Among the entries below, find every line that has "from" and pull it out.

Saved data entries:
_ _ _ _

{"formula": "C₁₀H₁₆Cl₂N₄", "sg": "No. 15", "xc": "r²SCAN+rVV10", "shear modulus of elasticity [GPa]": 6.0, "elastic modulus [GPa]": 15.8, "Poisson ratio (ν)": 0.32, "D_calc [g/cm3]": 1.44, "hydrostatic bulk modulus [GPa]": 13.5, "Ranganathan–Ostoja-Starzewski anisotropy index": 2.9}
{"formula": "nordenskiöldine (CaSn(BO₃)₂)", "observed": "density = 4.2 g/cm³ (nordenskiöldine)", "xc": "r2SCAN", "shear modulus of elasticity [GPa]": 64.2, "elastic modulus [GPa]": 165, "Poisson ratio (ν)": 0.29, "D_calc [g/cm3]": 4.17, "hydrostatic bulk modulus [GPa]": 122, "Ranganathan–Ostoja-Starzewski anisotropy index": 1.2}
{"formula": "LaFeSn", "sg": "No. 129", "xc": "r2SCAN", "shear modulus of elasticity [GPa]": 30.5, "elastic modulus [GPa]": 78.4, "Poisson ratio (ν)": 0.29, "D_calc [g/cm3]": 6.80, "hydrostatic bulk modulus [GPa]": 60.9, "Ranganathan–Ostoja-Starzewski anisotropy index": 0.58}
{"formula": "Y₃Mg₇", "sg": "No. 12", "xc": "r2SCAN", "shear modulus of elasticity [GPa]": 22.5, "elastic modulus [GPa]": 57.1, "Poisson ratio (ν)": 0.27, "D_calc [g/cm3]": 2.83, "hydrostatic bulk modulus [GPa]": 41.6, "Ranganathan–Ostoja-Starzewski anisotropy index": 3.8}
{"formula": "La₅Mg₈Sn₈", "sg": "No. 12", "xc": "r2SCAN", "shear modulus of elasticity [GPa]": 35.1, "elastic modulus [GPa]": 85.9, "Poisson ratio (ν)": 0.22, "D_calc [g/cm3]": 5.13, "hydrostatic bulk modulus [GPa]": 51.8, "Ranganathan–Ostoja-Starzewski anisotropy index": 0.29}
{"formula": "Rb3Mn2Cl7", "sg": "I4/mmm", "observed": "density = 3.06 g/cm³ (Sr3Ti2O7 type, X-ray density)", "xc": "r²SCAN+U+rVV10", "shear modulus of elasticity [GPa]": 12.8, "elastic modulus [GPa]": 33.4, "Poisson ratio (ν)": 0.31, "D_calc [g/cm3]": 3.10, "hydrostatic bulk modulus [GPa]": 29.0, "Ranganathan–Ostoja-Starzewski anisotropy index": 0.88}
{"formula": "ScZrPt₂Sn₂", "sg": "No. 160", "xc": "r2SCAN", "shear modulus of elasticity [GPa]": 52.0, "elastic modulus [GPa]": 138, "Poisson ratio (ν)": 0.32, "D_calc [g/cm3]": 9.76, "hydrostatic bulk modulus [GPa]": 131, "Ranganathan–Ostoja-Starzewski anisotropy index": 0.01}
{"formula": "Ca₄LaSe₅", "sg": "No. 139", "xc": "r²SCAN+rVV10", "shear modulus of elasticity [GPa]": 37.4, "elastic modulus [GPa]": 92.4, "Poisson ratio (ν)": 0.24, "D_calc [g/cm3]": 4.37, "hydrostatic bulk modulus [GPa]": 58.2, "Ranganathan–Ostoja-Starzewski anisotropy index": 0.76}
{"formula": "NH₄Li(NH₃)₄PNH₂S₃·NH₃", "sg": "No. 2", "xc": "r²SCAN+rVV10", "shear modulus of elasticity [GPa]": 7.4, "elastic modulus [GPa]": 19.1, "Poisson ratio (ν)": 0.29, "D_calc [g/cm3]": 1.36, "hydrostatic bulk modulus [GPa]": 14.5, "Ranganathan–Ostoja-Starzewski anisotropy index": 1.3}
{"formula": "BaSrCa₂In₄", "sg": "No. 166", "xc": "r2SCAN", "shear modulus of elasticity [GPa]": 17.9, "elastic modulus [GPa]": 45.2, "Poisson ratio (ν)": 0.26, "D_calc [g/cm3]": 4.93, "hydrostatic bulk modulus [GPa]": 32.1, "Ranganathan–Ostoja-Starzewski anisotropy index": 0.98}
{"formula": "GaAl3", "sg": "Pmmm", "xc": "r2SCAN", "shear modulus of elasticity [GPa]": 24.9, "elastic modulus [GPa]": 67.9, "Poisson ratio (ν)": 0.36, "D_calc [g/cm3]": 3.87, "hydrostatic bulk modulus [GPa]": 83.2, "Ranganathan–Ostoja-Starzewski anisotropy index": 0.34}
{"formula": "NpZr3N6", "sg": "R-3", "xc": "r2SCAN", "shear modulus of elasticity [GPa]": 84.3, "elastic modulus [GPa]": 223, "Poisson ratio (ν)": 0.32, "D_calc [g/cm3]": 7.36, "hydrostatic bulk modulus [GPa]": 211, "Ranganathan–Ostoja-Starzewski anisotropy index": 0.37}
{"formula": "CuAsTe₃", "sg": "No. 36", "xc": "r²SCAN+rVV10", "shear modulus of elasticity [GPa]": 13.2, "elastic modulus [GPa]": 36.5, "Poisson ratio (ν)": 0.38, "D_calc [g/cm3]": 6.22, "hydrostatic bulk modulus [GPa]": 51.1, "Ranganathan–Ostoja-Starzewski anisotropy index": 3.1}
{"formula": "MnSnSe3", "sg": "P21/m", "xc": "r²SCAN+rVV10", "shear modulus of elasticity [GPa]": 17.9, "elastic modulus [GPa]": 46.2, "Poisson ratio (ν)": 0.29, "D_calc [g/cm3]": 5.73, "hydrostatic bulk modulus [GPa]": 32.6, "Ranganathan–Ostoja-Starzewski anisotropy index": 3.2}
{"formula": "RbYbBr3", "sg": "Pnma", "xc": "r²SCAN+rVV10", "shear modulus of elasticity [GPa]": 10.8, "elastic modulus [GPa]": 28.0, "Poisson ratio (ν)": 0.30, "D_calc [g/cm3]": 4.87, "hydrostatic bulk modulus [GPa]": 22.7, "Ranganathan–Ostoja-Starzewski anisotropy index": 0.80}
{"formula": "Ca₃Mg₂Zn₂", "sg": "No. 12", "xc": "r2SCAN", "shear modulus of elasticity [GPa]": 14.7, "elastic modulus [GPa]": 38.2, "Poisson ratio (ν)": 0.30, "D_calc [g/cm3]": 2.63, "hydrostatic bulk modulus [GPa]": 31.8, "Ranganathan–Ostoja-Starzewski anisotropy index": 2.3}
{"formula": "YV6Ge6", "sg": "P6/mmm", "xc": "r2SCAN", "shear modulus of elasticity [GPa]": 110, "elastic modulus [GPa]": 268, "Poisson ratio (ν)": 0.21, "D_calc [g/cm3]": 6.92, "hydrostatic bulk modulus [GPa]": 156, "Ranganathan–Ostoja-Starzewski anisotropy index": 0.01}
{"formula": "BaGa₃Ge", "sg": "No. 107", "xc": "r2SCAN", "shear modulus of elasticity [GPa]": 32.5, "elastic modulus [GPa]": 81.3, "Poisson ratio (ν)": 0.25, "D_calc [g/cm3]": 6.14, "hydrostatic bulk modulus [GPa]": 54.1, "Ranganathan–Ostoja-Starzewski anisotropy index": 1.0}
{"formula": "Ti₄GeC₂P", "sg": "No. 187", "xc": "r2SCAN", "shear modulus of elasticity [GPa]": 124, "elastic modulus [GPa]": 301, "Poisson ratio (ν)": 0.22, "D_calc [g/cm3]": 5.11, "hydrostatic bulk modulus [GPa]": 177, "Ranganathan–Ostoja-Starzewski anisotropy index": 0.09}
{"formula": "CrRhPt", "sg": "No. 12", "xc": "r2SCAN", "shear modulus of elasticity [GPa]": 129, "elastic modulus [GPa]": 324, "Poisson ratio (ν)": 0.26, "D_calc [g/cm3]": 13.9, "hydrostatic bulk modulus [GPa]": 221, "Ranganathan–Ostoja-Starzewski anisotropy index": 0.38}
{"formula": "NiZnGa₂", "sg": "No. 63", "xc": "r2SCAN", "shear modulus of elasticity [GPa]": 46.4, "elastic modulus [GPa]": 121, "Poisson ratio (ν)": 0.31, "D_calc [g/cm3]": 7.81, "hydrostatic bulk modulus [GPa]": 97.0, "Ranganathan–Ostoja-Starzewski anisotropy index": 2.8}
{"formula": "Hf₂PtSi₂", "sg": "No. 127", "xc": "r2SCAN", "shear modulus of elasticity [GPa]": 97.7, "elastic modulus [GPa]": 249, "Poisson ratio (ν)": 0.28, "D_calc [g/cm3]": 12.4, "hydrostatic bulk modulus [GPa]": 185, "Ranganathan–Ostoja-Starzewski anisotropy index": 0.33}
{"formula": "PdBe5", "sg": "F-43m", "observed": "PdBe5 (phase not stated): density = 4.67 g/cm³ (X-ray density)", "xc": "r2SCAN", "shear modulus of elasticity [GPa]": 142, "elastic modulus [GPa]": 325, "Poisson ratio (ν)": 0.14, "D_calc [g/cm3]": 4.72, "hydrostatic bulk modulus [GPa]": 152, "Ranganathan–Ostoja-Starzewski anisotropy index": 0.02}
{"formula": "Ti₄CoCu", "sg": "No. 123", "xc": "r2SCAN", "shear modulus of elasticity [GPa]": 69.0, "elastic modulus [GPa]": 177, "Poisson ratio (ν)": 0.29, "D_calc [g/cm3]": 5.87, "hydrostatic bulk modulus [GPa]": 137, "Ranganathan–Ostoja-Starzewski anisotropy index": 0.49}
{"formula": "CaZnOS", "sg": "No. 36", "observed": "CaZnOS (hexagonal, P63mc): density = 3.66 g/cm³ (calculated from lattice parameters)", "xc": "r2SCAN", "shear modulus of elasticity [GPa]": 38.5, "elastic modulus [GPa]": 99.1, "Poisson ratio (ν)": 0.29, "D_calc [g/cm3]": 3.62, "hydrostatic bulk modulus [GPa]": 77.5, "Ranganathan–Ostoja-Starzewski anisotropy index": 0.27}
{"formula": "Zr₃NiIr₂ZnIn₂", "sg": "No. 38", "xc": "r2SCAN", "shear modulus of elasticity [GPa]": 58.5, "elastic modulus [GPa]": 156, "Poisson ratio (ν)": 0.33, "D_calc [g/cm3]": 10.5, "hydrostatic bulk modulus [GPa]": 149, "Ranganathan–Ostoja-Starzewski anisotropy index": 1.5}
{"formula": "CuInHfTe₂Se", "sg": "No. 63", "xc": "r²SCAN+rVV10", "shear modulus of elasticity [GPa]": 28.3, "elastic modulus [GPa]": 68.9, "Poisson ratio (ν)": 0.22, "D_calc [g/cm3]": 7.60, "hydrostatic bulk modulus [GPa]": 40.0, "Ranganathan–Ostoja-Starzewski anisotropy index": 0.48}
{"formula": "epsilon-ZrH2", "sg": "I4/mmm", "observed": "density = 5.74 g/cm³, bulk modulus = 125 GPa", "xc": "r2SCAN", "shear modulus of elasticity [GPa]": 26.8, "elastic modulus [GPa]": 75.5, "Poisson ratio (ν)": 0.41, "D_calc [g/cm3]": 5.64, "hydrostatic bulk modulus [GPa]": 137, "Ranganathan–Ostoja-Starzewski anisotropy index": 4.2}
{"formula": "C11H15NO2", "sg": "P21", "xc": "r²SCAN+rVV10", "shear modulus of elasticity [GPa]": 5.8, "elastic modulus [GPa]": 15.3, "Poisson ratio (ν)": 0.32, "D_calc [g/cm3]": 1.35, "hydrostatic bulk modulus [GPa]": 13.7, "Ranganathan–Ostoja-Starzewski anisotropy index": 3.5}
{"formula": "Fe₃IrAl₄", "sg": "No. 47", "xc": "r2SCAN", "shear modulus of elasticity [GPa]": 75.3, "elastic modulus [GPa]": 191, "Poisson ratio (ν)": 0.27, "D_calc [g/cm3]": 7.58, "hydrostatic bulk modulus [GPa]": 131, "Ranganathan–Ostoja-Starzewski anisotropy index": 3.1}
{"formula": "Ba₂MnSe₃", "sg": "No. 62", "xc": "r²SCAN+rVV10", "shear modulus of elasticity [GPa]": 23.7, "elastic modulus [GPa]": 59.9, "Poisson ratio (ν)": 0.26, "D_calc [g/cm3]": 5.22, "hydrostatic bulk modulus [GPa]": 42.0, "Ranganathan–Ostoja-Starzewski anisotropy index": 0.19}
{"formula": "AgCrSe₂", "sg": "No. 166", "observed": "AgCrSe2 (R3m): bulk modulus = 57.8 GPa (roughly, at room temperature, from ultrasonic speeds of sound)", "xc": "r2SCAN", "shear modulus of elasticity [GPa]": 15.7, "elastic modulus [GPa]": 43.4, "Poisson ratio (ν)": 0.38, "D_calc [g/cm3]": 5.78, "hydrostatic bulk modulus [GPa]": 56.9, "Ranganathan–Ostoja-Starzewski anisotropy index": 18}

_ _ _ _

* [COMPLETED EXERCISE]
{"formula": "CaZnOS", "sg": "No. 36", "observed": "CaZnOS (hexagonal, P63mc): density = 3.66 g/cm³ (calculated from lattice parameters)", "xc": "r2SCAN", "shear modulus of elasticity [GPa]": 38.5, "elastic modulus [GPa]": 99.1, "Poisson ratio (ν)": 0.29, "D_calc [g/cm3]": 3.62, "hydrostatic bulk modulus [GPa]": 77.5, "Ranganathan–Ostoja-Starzewski anisotropy index": 0.27}
{"formula": "AgCrSe₂", "sg": "No. 166", "observed": "AgCrSe2 (R3m): bulk modulus = 57.8 GPa (roughly, at room temperature, from ultrasonic speeds of sound)", "xc": "r2SCAN", "shear modulus of elasticity [GPa]": 15.7, "elastic modulus [GPa]": 43.4, "Poisson ratio (ν)": 0.38, "D_calc [g/cm3]": 5.78, "hydrostatic bulk modulus [GPa]": 56.9, "Ranganathan–Ostoja-Starzewski anisotropy index": 18}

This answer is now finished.